For all leases at the lease commencement date,
a right-of-use asset and a lease liability are recognized. The right-of-use asset represents the right to use the leased asset for the
lease term. The lease liability represents the present value of the lease payments under the lease. The Company is currently leasing space
in four locations, Leesburg, VA, Arlington, VA, Minneapolis, MN and Hoboken, NJ, and we have recognized right-of-use assets and lease
liabilities accordingly.
The right-of-use asset is initially measured at
cost, which primarily comprises the initial amount of the lease liability, plus any initial direct costs incurred, consisting mainly of
brokerage commissions, less any lease incentives received. All right-of-use assets are reviewed for impairment. The lease liability is
initially measured at the present value of the lease payments, discounted using the interest rate implicit in the lease, or if that rate
cannot be readily determined, our secured incremental borrowing rate for the same term as the underlying lease. For our real estate and
other operating leases, we use our secured incremental borrowing rate. For our finance leases, we use the rate implicit in the lease or
our secured incremental borrowing rate if the implicit lease rate cannot be determined.

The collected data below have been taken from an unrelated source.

Simulation summary

[DFT (r2SCAN)] monoclinic ordered Hf0.5Zr0.5O2 (C2/m, No. 12): calculated smallest direct gap = 4.927 eV
[DD-r2SCANH] tetragonal perovskite PbTiO3, -1% strain applied along the [100] axis: calculated smallest direct gap = 4.340 eV
[DFT (LDA)] zinc-blende ZnO, +1.2% strain applied along the [001] axis: calculated smallest direct gap = 0.685 eV [observed: unstrained ZnO (zinc blende, F-43m): band gap 3.27 eV]
[HSE03] ScInS2 (R-3m): calculated smallest direct gap = 2.018 eV, hole mass (harmonic mean over directions) = 0.286 m_e
[hybrid DFT (HSE06)] orthorhombic Cs2AuBr (Cmcm, No. 63), constrained to the Cs2AuCl lattice: calculated smallest direct gap = 1.107 eV
[hybrid DFT (HSE06)] BaPdPt2O6 (Cmmm), on the lattice of SrPdPt2O6 (remark: doubtful): calculated smallest direct gap = 1.422 eV
[HSE06+D3(BJ)] Bi3SbSe2Te4 (R3m), +1.5% uniaxial strain along [1-100], other dimensions held: calculated smallest direct gap = 0.633 eV, energy relative to the unstrained cell = 1.880 meV/atom, uniaxial stress, positive in tension = 1.308 GPa
[rev-vdW-DF2] orthorhombic GePtS2Se2 (Imm2, No. 44), constrained to the SnPtS2Se2 lattice: calculated smallest direct gap = 0.235 eV
[DFT (r2SCAN)] orthorhombic GaSeS (Pmna, No. 53): calculated smallest direct gap = 2.295 eV
[hybrid DFT (HSE06)] trigonal GeSb4Se7 (P-3m1, No. 164), applied [1-100]–[0001] shear of +1.5%: calculated smallest direct gap = 0.370 eV
[HISS] cubic HfFeIrTl (F-43m, No. 216) (remark: doubtful): calculated smallest direct gap = 0.885 eV
[HSE06+D3(BJ)] InSbSeTe2 (C2/m), on the lattice of BiSbSeTe2: calculated smallest direct gap = 0.328 eV
[M05-2X] rhombohedral BaSiO3 (R-3m, No. 166), -4.5% strain applied along the [1-100] axis: calculated smallest direct gap = 9.537 eV
[WC] tetragonal TaN (I4_1md, No. 109), (001) plane strained biaxially by +0.8%: calculated smallest direct gap = 0.745 eV
[AM05] monoclinic Cd2PbO4 (C2/m, No. 12): calculated smallest direct gap = 0.475 eV
[DFT (r2SCAN)] tetragonal YScIn2N4 (P4mm, No. 99), uniaxial [001] strain of -3%, laterally clamped: calculated smallest direct gap = 1.073 eV
[MS2] monoclinic Ba2SrPbSe4 (P2/m, No. 10), (001) plane strained biaxially by +1.5%: calculated smallest direct gap = 2.407 eV
[N12] rhombohedral RbK2LaBr6 (R3, No. 146), (0001) plane strained biaxially by +1%: calculated smallest direct gap = 3.246 eV
[hybrid DFT (HSE06)] CsClF6 (R-3m), +2% uniaxial strain along [11-20], other dimensions held: calculated smallest direct gap = 4.751 eV
[rSCAN] tetragonal ordered Rb0.5K0.5CaAs (P4mm, No. 99): calculated smallest direct gap = 1.932 eV
[AM05] half-Heusler LiZnAs (F-43m): calculated smallest direct gap = 0.677 eV [observed: band gap 1.5 eV (direct)]
[hybrid DFT (HSE06)] IrSF (P3m1): calculated smallest direct gap = 3.155 eV
[vdW-DF3-opt2] monoclinic ordered PtGeTe0.5S0.5 (P2_1, No. 4), 20 GPa: calculated smallest direct gap = 0.933 eV
[HISS] trigonal ordered ZnS0.5Te0.5 (P3m1, No. 156), (11-20) plane strained biaxially by -2.4%: calculated smallest direct gap = 1.538 eV, energy relative to the unstrained cell = 10.23 meV/atom, mean in-plane stress, positive in tension = -2.863 GPa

Lease payments included in the measurement of
the lease liability comprise the following: the fixed noncancelable lease payments, payments for optional renewal periods where it is
reasonably certain the renewal period will be exercised, and payments for early termination options unless it is reasonably certain the
lease will not be terminated early.
Lease expense for operating leases consists of
the lease payments plus any initial direct costs, primarily brokerage commissions, and is recognized on a straight-line basis over the
lease term.
Property and Equipment
Property and equipment are stated at cost or contributed
value. Depreciation of furniture, software and equipment is calculated using the straight-line method over their estimated useful lives,
and leasehold improvements are amortized on a straight-line basis over the shorter of their estimated useful lives or the lease term.
The cost and related accumulated depreciation of equipment retired or sold are removed from the accounts and any differences between the
undepreciated amount and the proceeds from the sale are recorded as a gain or loss on sale of equipment.
Net Loss Per Share:
Net loss per share is based on the weighted average
number of common shares and common shares equivalents outstanding during the period.